● Problem requirements
In the data below, work out how many lines include the string "VASP". Only the number should be given.

● Dataset extract
● ● ● ● ● ● ●

Relaxed structures: PtNiSi2

A uniaxial stress strained PtNiSi2 along [010]. Positive strain is tensile. The atoms and the rest of the lattice relaxed, so that the only stress is the imposed one.

PtNiSi2 (Pmc21), -2% uniaxial strain along [010], relaxed in PBE (VASP):
{"group": "Pmc2_1", "cell": {"a": 3.513, "b": 5.738, "c": 5.425}, "sites": [["Ni", "2b", 0.5, 0.447, 0.4954], ["Pt", "2a", 0, 0.0698, 0.5002], ["Si", "2a", 0, 0.3562, 0.179], ["Si", "2b", 0.5, 0.1852, 0.8254]]}

PtNiSi2 (Pmc21), -1% uniaxial strain along [010], relaxed in PBE (VASP):
{"group": "Pmc2_1", "cell": {"a": 3.495, "b": 5.796, "c": 5.416}, "sites": [["Ni", "2b", 0.5, 0.4477, 0.4953], ["Pt", "2a", 0, 0.0692, 0.4999], ["Si", "2a", 0, 0.3548, 0.1799], ["Si", "2b", 0.5, 0.1867, 0.825]]}

PtNiSi2 (Pmc21), +1% uniaxial strain along [010], relaxed in PBE (VASP):
{"group": "Pmc2_1", "cell": {"a": 3.46, "b": 5.913, "c": 5.399}, "sites": [["Ni", "2b", 0.5, 0.4494, 0.4953], ["Pt", "2a", 0, 0.0682, 0.4991], ["Si", "2a", 0, 0.352, 0.1817], ["Si", "2b", 0.5, 0.1894, 0.8239]]}

PtNiSi2 (Pmc21), +2% uniaxial strain along [010], relaxed in PBE (VASP):
{"group": "Pmc2_1", "cell": {"a": 3.442, "b": 5.972, "c": 5.393}, "sites": [["Ni", "2b", 0.5, 0.4504, 0.4953], ["Pt", "2a", 0, 0.0677, 0.4988], ["Si", "2a", 0, 0.3506, 0.1826], ["Si", "2b", 0.5, 0.1907, 0.8233]]}

PtNiSi2 (Pmc21), +2% uniaxial strain along [010], other dimensions held, relaxed in PBE (VASP):
{"group": "Pmc2_1", "cell": {"a": 3.478, "b": 5.972, "c": 5.407}, "sites": [["Ni", "2b", 0.5, 0.4511, 0.4961], ["Pt", "2a", 0, 0.0676, 0.4982], ["Si", "2a", 0, 0.3514, 0.183], ["Si", "2b", 0.5, 0.1892, 0.8227]]}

● ● ● ● ● ● ●

● Answer to this exercise
5